Supplementary Note to the Derivation of Bellman Equation in Reinforcement Learning: An Introduction

Supplementary Note to the Derivation of Bellman Equation in Reinforcement Learning: An Introduction

Recently, I have been reading Reinforcement Learning: An Introduction by Sutton and Barto. In Chapter 3, Session 5, I found the derivation of the Bellman Equation hard to follow. I hope this supplementary note can provide information to the coming students. The section contains all the necessary information to understand the equation. However, the way it is organised is not ideal for me.

Notation

The session is for ease of reference.

  • \(v_\pi (s)\): value of state \(s\) under policy \(\pi\)
  • \(q_\pi (s,a)\): value of taking action \(a\) in state \(s\) under policy \(\pi\)
  • \(G_t\): return following time \(t\)
  • \(S_t\): state at time \(t\)
  • \(R_t\): reward at time \(t\)
  • \(\gamma\): discount-rate parameters

For other notations, please refer to the Summary of Notation session of the book.

The Book's Derivation

\[\begin{align} v_{\pi}(s) &= \mathbb{E}{\pi}[G_t | S_t = s] \\ &= \mathbb{E}{\pi}[R_{t+1} + \gamma G_{t+1} | S_t = s] \\ &= \sum_a \pi(a|s) \sum_{s', r} p(s', r | s, a)[r + \gamma \mathbb{E}{\pi}[G{t+1} | S_{t+1} = s']] \\ &= \sum_a \pi(a|s) \sum_{s', r} p(s', r | s, a) [r + \gamma v_{\pi}(s')] \end{align}\]

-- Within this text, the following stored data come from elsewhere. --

PET-MAD-S 1.6 (machine-learned potential) run on AgTlTe2 (I-42d) finished: volume = 35.1 Å³ per atom [measured: AgTlTe2 (I-4m2): volume = 29.23 Å³/atom (diffraction)]
SCAN run on B2 RuV, 16 GPa finished: density of states within about 0.2 eV of the Fermi level = 1.380 states/eV per atom, mean Fermi velocity = 3.605 10⁵ m/s
PBEsol+DMFT run on CrPdPtRh (P4mm), (100) in-plane biaxial strain of -3% finished: largest lasting moment of a d shell in the paramagnet = 0.991 μB, largest instantaneous moment of a d shell = 2.345 μB, mass enhancement of the quasiparticles = 1.545
PBEsol+DMFT run on MnIn12 (Im-3), at 1 GPa finished: calculated band gap = 0.00 eV
PBEsol run on Mn₃Ni (I4/mmm) finished: density of states within about 0.2 eV of the Fermi level = 0.891 states/eV per atom, spin polarisation near the Fermi level = 16.25 %, largest spin moment on one atom = 1.747 μB
r2SCAN+rVV10 run on GeMnO₂ (Cmc2₁) finished: largest spin moment on one atom = 4.375 μB
MEAM (force field) run on Fe3Ni2 (P4/mmm) finished: volume = 11.6 Å³ per atom
r2SCAN+D3(BJ) run on Sn2S3Se (P3m1), +3% biaxial strain in the (0001) plane finished: volume = 24.6 Å³ per atom
MACE-MPA-0 (machine-learned potential) run on PdY₈ (P6̄2m), (0001) in-plane biaxial strain of -0.8% finished: energy relative to the unstrained cell = 0.985 meV/atom, mean in-plane stress, positive in tension = -0.655 GPa
r2SCAN run on NbNiSi (Imma) finished: density = 7.664 g/cm³, mean distance to the nearest neighbour = 2.511 Å, lattice constant a = 4.773 Å, lattice constant b = 4.891 Å, lattice constant c = 6.672 Å, shortest distance from Ni to another atom = 2.386 Å
PBEsol run on As₂Sc₃Se (C2/c) finished: density of states within about 0.4 eV of the Fermi level = 0.330 states/eV per atom, energy relative to the Immm order = -0.266 meV/atom
QSGW run on Ca3YNP2 (Immm) finished: calculated smallest direct gap = 2.174 eV
PBEsol run on FeLa₂LiO₆ (R3̄), (112̄0) in-plane biaxial strain of -2% (remark: not the ground state) finished: volume = 10.7 Å³ per atom
MACE-MPA-0 (machine-learned potential) run on ScAl4N5 (Immm), -2.4% biaxial strain in the (001) plane finished: energy relative to the unstrained cell = 17.55 meV/atom, mean in-plane stress, positive in tension = -13.37 GPa
HSE12 run on BaFe₄O₇ (P6₃/m), +2.25% uniaxial strain parallel to [11̄00] (remark: not the ground state) finished: net moment = 1.67 μB per atom
EAM (force field) run on Ag₃CoNi₂Pt₆ (Pm) finished: bulk modulus = 193 GPa
r2SCAN run on Ag₅Al₉Pd (R3), (101̄0) in-plane biaxial strain of +1.2% finished: density of states within about 0.4 eV of the Fermi level = 0.257 states/eV per atom, energy relative to the unstrained cell = 2.748 meV/atom, mean in-plane stress, positive in tension = 2.019 GPa
r2SCAN run on BiCuSn (P4̄3m) finished: density = 8.916 g/cm³, mean distance to the nearest neighbour = 2.815 Å, lattice constant a = 6.630 Å, mean distance from the Cu site to its 8 nearest neighbours = 2.874 Å
LDA run on Sr4InSi3 (Pmm2) finished: calculated band gap = 0.00 eV
PET-MAD-S 1.6 (machine-learned potential) run on Be₄CdTe₅ (P3m1) finished: lowest optical phonon at the zone centre (negative if imaginary) = 20.17 cm⁻¹
HSE06 run on Co₅Si₃U (P4/mmm), (001) in-plane biaxial strain of +2.25% finished: density of states within about 0.2 eV of the Fermi level = 0.356 states/eV per atom, spin polarisation near the Fermi level = -0.73 %, largest spin moment on one atom = 2.086 μB
r2SCAN run on Ni₃Zr₅ (P4/mmm) finished: volume = 18.0 Å³ per atom
PBEsol run on AlGaNb₆ (P4̄m2) finished: volume = 16.9 Å³ per atom
r2SCAN run on Co₂NiSi₄Ti (Pm) finished: density of states within about 0.2 eV of the Fermi level = 0.492 states/eV per atom
MACE-MPA-0 (machine-learned potential) run on Mn3Cr3Ge2 (R32) finished: volume = 12.4 Å³ per atom
PBEsol run on GaN₆Sc₂Y₃ (Pmm2) finished: volume = 12.5 Å³ per atom
MGGAC run on MnNiZn₆ (I4/mmm) finished: net moment = 0.00 μB per atom
HSE12 run on La2ZrN2Se2 (I4/mmm) finished: calculated smallest direct gap = 1.890 eV
HSE12+SOC run on Au2NiSn (R3m) finished: volume = 18.0 Å³ per atom
optPBE-vdW run on C₂N₂S₃ (Pnma), 8 GPa finished: mean electron mass = 0.67 electron masses
PBEsol run on Mg₆SSe₆Sn (R3m) finished: elastic constant C33 = 118.5 GPa, elastic constant C44 = 44.67 GPa, Poisson's ratio (Hill average) = 0.243, longitudinal speed of sound in a polycrystal = 5.179 km/s, transverse speed of sound in a polycrystal = 3.017 km/s, elastic Debye temperature = 362.6 K
HSE06@PBE run on Hf3ZrO8 (I-42m), -1% biaxial strain in the (001) plane finished: calculated band gap = 6.48 eV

I found it hard to proceed from equation 2 to 3. In my opinion, it is better to show the connection between the state-value function, \(v_{\pi}\), and the action-value function, \(q_{\pi}\) first. Then, the backup diagram will be introduced, providing a visual aid for deriving the equation. Before we delve into the above, let's explain equations 1 to 2.

The value of state \(s\) under policy \(\pi\) is equal to the expected return following time \(t\), \(G_t = R_{t+1} + \gamma R_{t+2} +\gamma^2 R_{t+3}+...\) , given state \(s\). Examining the \(G_t\) equation, we can rewrite it as \(G_t = R_{t+1} + \gamma G_{t+1}\), which is a recursion. Equation 2 can be understood as the value equals the immediate reward plus the discounted value of the subsequent rewards.

In some resources, the equation will then be written as \(\mathbb{E}{\pi}[R_{t+1} + \gamma v_\pi(s_{t+1}) | S_t = s]\) to indicate the recursive nature. But, it may not be very clear to the reader as to why \(G_{t+1}\ = v_\pi(s_{t+1})\). It seems that \(v_\pi(S_{t+1})\) should equal \(\mathbb{E}{\pi}[G_{t+1} | S_{t+1} = s_{t+1}]\)

Connection Between State-Value Function and Action-Value Function

The action-value function is defined as \(q_{\pi}(s,a) = \mathbb{E}{\pi}[G_t | S_t = s, A_t=a]\). Thus, \[v_\pi(s) = \sum_a \pi(a|s) q_{\pi}(s,a)\] which is the first part of equation 3. The remaining question is how the remaining parts are derived.

Backup Diagram for \(V_\pi\)

The open circle represents a state, and each solid circle represents a state-action pair. The agent could take any of the actions (\(a)\) based on its policy \(\pi\). The environment will respond with a reward \(r\) and move to the next state \(s'\), according to some function \(p\).

The value of state \(s\) is therfore \[\begin{align}v_\pi(s) &= \sum_a \pi(a|s) q_{\pi}(s,a) \\ &=\sum_a \pi(a|s) \sum_{s',r}p(s',r|s,a)[r+\gamma\mathbb{E}{\pi}[G_{t+1} | S_{t+1} = s']] \\ &= \sum_a \pi(a|s) \sum_{s',r}p(s',r|s,a)[r + \gamma v_\pi(s')]\end{align}\]

It sums up all possibilities, from taking an action to moving to the next state, to get the expected value.

Now, it should be a bit clearer as to why \(G_{t+1}\ = v_\pi(s_{t+1})\) because the subsequent return is implicitly conditioned on the new state.

I hope this supplementary can help future students a bit!